The meal last night at Maison NĂºmero Neuf was excellent. I ate dinner with an affluent British couple. We discussed such topics as how the world today would be so different had Al Gore become president.

Boots. I know that some of you are passionately interested in hiking footwear. What am I wearing on my feet and why? In the weeks leading up to my walk, I agonised over what to wear. I wore my Asolos last year. They are expensive, medium-weight leather boots, and I was mighty pleased with them. They made the rough places plain and they kept out the water. But I did develop shin splints on the 25th day, and I wondered whether lighter, softer-soled boots might lessen the pounding which probably caused the problem. So I bought a pair of light-weight Keen Gypsums. The trouble is that the soles are so soft that they may not last the distance.

I took both pairs to Winnipeg, from whence I was to fly to France, and delayed my decision until the very last moment. About to leave, I noticed that one of the soles of the Asolos was fraying at the edges. I had worn them down quite a bit at the heels last year, but this was something new. So I took the Keens.

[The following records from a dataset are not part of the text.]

Crystal record: VTaCoSi2 (I-4m2)

VTaCoSi2 was built from ZrNbCoSi2 (I-4m2; itself made from Co2ZrSi2 by substitution) by replacing Nb by Ta, then replacing Zr by V.

Method
We optimised the atoms and lattice with plane-wave PBEsol in VASP, keeping the symmetry. For comparison we relaxed it with the machine-learned potential SevenNet-0 and r2SCAN (VASP).

Computing times, on virtual CPUs of a shared Intel Xeon server
Method | k-points | One run
PBEsol (VASP) | 11×11×11 | not given
r2SCAN (VASP) | 11×11×11 | not given
SevenNet-0 | n/a | under 1 s on 1 CPU
PBEsol+DMFT (w2dynamics) | 14×14×14 | 11 min on 8 CPUs
One run is the wall time to compute the 5-atom cell from scratch, at fixed geometry with those k-points, plus any analysis of its bands, orbitals and charges, which differs between methods. DMFT's k-points and times are for primitive cells, which can have fewer atoms, and one run covers its bands and all the iterations of its loop.

A machine-learned potential finds that this structure, once disturbed, distorts and gains at least 351 meV per atom. The density of states is a broadened average over interpolated bands, and can be 20% or more from the value at the Fermi level itself. Bulk VTaCoSi2 was computed with parallel spins. At its relaxed geometry under PBEsol, the lower of two antiparallel starts ends about 50 meV per magnetic atom higher, and no other order was tried.

Structure
Tetragonal, I-4m2 (No. 119), with a = 3.581 Å, c = 11.293 Å
Si 4e (0, 0, 0.4007)
Co 2d (1/2, 0, 1/4)
V 2a (0, 0, 0)
Ta 2c (0, 1/2, 1/4)

Stability
At 0 K, SevenNet-0 finds it unstable, with imaginary vibration at the zone centre (down to 157i cm⁻¹).

Properties
Formation energy (eV/atom): PBEsol gives 0.006, SevenNet-0 gives −0.082
Spin moment per atom (μB): PBEsol gives 0.53, r2SCAN gives 0.83
Volume per atom (Å³): PBEsol gives 14.48, SevenNet-0 gives 14.52
Density of states at E_F (states/eV per atom): PBEsol gives 0.88, r2SCAN gives 0.66

It has no band gap in PBEsol, and the states at the Fermi level are mainly V d and Co d. Dynamical mean-field theory (PBEsol+DMFT in w2dynamics; U = 7.3 eV and J = 0.88 eV on Co d; U = 4.9 eV and J = 0.64 eV on V d) describes the paramagnet at 600 K. Such results depend on U and J. The paramagnet is a metal whose quasiparticles are damped, so its mass enhancement is rough. It has a mass enhancement of 1.9 and unscreened d moments of up to 1.4 μB.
Crystal record: Hf5RhCo4 (P4/mmm)

The starting structure is a calculated one from the Alexandria database (agm003649741).

The geometry is from r2SCAN (VASP, 450 eV cutoff) under symmetry constraints. Single-point runs followed with RPA@r2SCAN (VASP). Values from PBEsol (Quantum ESPRESSO) and the machine-learned potential MACE-MPA-0 follow a separate relaxation.

Computing times, on virtual CPUs of a shared Intel Xeon server
Method | k-points | One run
r2SCAN (VASP) | 11×11×2 | not given
r2SCAN (GPAW) | 11×11×2 | 3.4 min on 8 CPUs
PBEsol (Quantum ESPRESSO) | 11×11×2 | not given
r2SCAN-L (VASP) | 11×11×2 | not given
SCAN (VASP) | 11×11×2 | not given
RPA@r2SCAN (VASP) | n/a | not given
MACE-MPA-0 | n/a | under 1 s on 1 CPU
PBEsol+DMFT (w2dynamics) | 12×12×2 | not given
One run is the wall time to compute the 10-atom cell from scratch, at fixed geometry with those k-points, plus any analysis of its bands, orbitals and charges, which differs between methods. The RPA's time for a cell covers about twenty starts of its program, on the primitive cell and several k-meshes, which count as one run. DMFT's k-points and times are for primitive cells, which can have fewer atoms, and one run covers its bands and all the iterations of its loop.

The properties listed below are for a state with no moment on Co. The RPA's numerical error is about 5 meV per atom in a crystal with a clear gap and 15 in one without, or at times three times that, so it doesn't resolve smaller differences. Its formation energies count from magnetic elements whose own energies can be 0.1 to 0.2 eV per atom off. The density of states is a broadened average over interpolated bands, and can be 20% or more from the value at the Fermi level itself.

The crystal is tetragonal (P4/mmm). Its primitive cell in fractional coordinates:
a, b, c = 3.126, 3.126, 15.95 Å; α, β, γ = 90°, 90°, 90°
Co 0.5 0.5 0.0963
Co 0.5 0.5 0.9037
Co 0.5 0.5 0.2914
Co 0.5 0.5 0.7086
Rh 0.5 0.5 0.5
Hf 0 0 0
Hf 0 0 0.1947
Hf 0 0 0.8053
Hf 0 0 0.3908
Hf 0 0 0.6092

At 0 K, MACE-MPA-0 finds no imaginary vibration in a supercell of 40 atoms.

Method | Formation energy (eV/atom) | Volume per atom (Å³) | Bulk modulus (GPa) | Density of states at E_F (states/eV per atom)
r2SCAN | −0.408 | 15.58 | n/a | 0.98
PBEsol | −0.466 | 15.33 | n/a | 0.99
RPA@r2SCAN | −0.424 | n/a | n/a | n/a
MACE-MPA-0 | −0.485 | 15.99 | 148 | n/a

It has no band gap in r2SCAN, and the states at the Fermi level are mainly Co d and Hf d. Dynamical mean-field theory (PBEsol+DMFT in w2dynamics; U = 7.3 eV and J = 0.88 eV on Co d; U = 4.5 eV and J = 0.67 eV on Rh d) describes the paramagnet at 600 K. Such results depend on U and J. The paramagnet is a Fermi liquid. It has a mass enhancement of 1.5 and no large unscreened d moment.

Strange, though. My old Zamberlans served me well on all those trails in Britain, and a few Rocky Mountain trips, and the Camino and the Chemin du Puy before they fell apart.

So, I'm wearing my Keens and I'm not too happy with them. I've developed blisters, and the membrane isn't keeping out the water. For the first time in my life I had to put newspaper in my boots last night to dry them. In future it's back to leather boots for me. Enough of boots.

Just before Saint-Priest-la-Feuille this morning, I made a detour to see a dolmen, an ancient set of stones, of the same vintage as Stonehenge. Unlike Stonehenge they stood alone without protective barrier or throngs of gaping tourists. (I was fortunate enough to visit Stonehenge with a party of school kids back in the sixties when it was still possible to clamber over the stones.)

I stood in that lonely spot and imagined the Druids sacrificing an animal, burying their dead, or worshipping the sun. Nobody really knows what the stones were for. A huge hemispherical boulder sat atop five standing stones, three of which were supporting it, the other two having sunk a little into the ground. A sixth stone had long since fallen over. The result was that the boulder was supported only on one side of its circular base, and must have been close to its tipping point. (See picture below.)

I thought about how lucky I was to be standing there at all. So many of my ancestors' peers would have been sacrificed, lanced, clubbed,stabbed, hanged, boiled in oil, drawn and quartered, or fallen prey to the Black Death or some other contagion before they could beget progeny.

At eleven o'clock the rain came down. I stood on one leg, then the other, on a dry spot under a tree at the side of the D10, pulling on my rain gear. At Chamborand, the church was open so I took shelter and had lunch.

After that it was an easy walk into Benevent-l'Abbaye. I arrived at two o'clock.

The Holland-Germany soccer match is on tonight. The Hollanders are watching it on their iPad by wifi from a local bar. When the bar closes, they will sit outside and watch. I hope their team wins.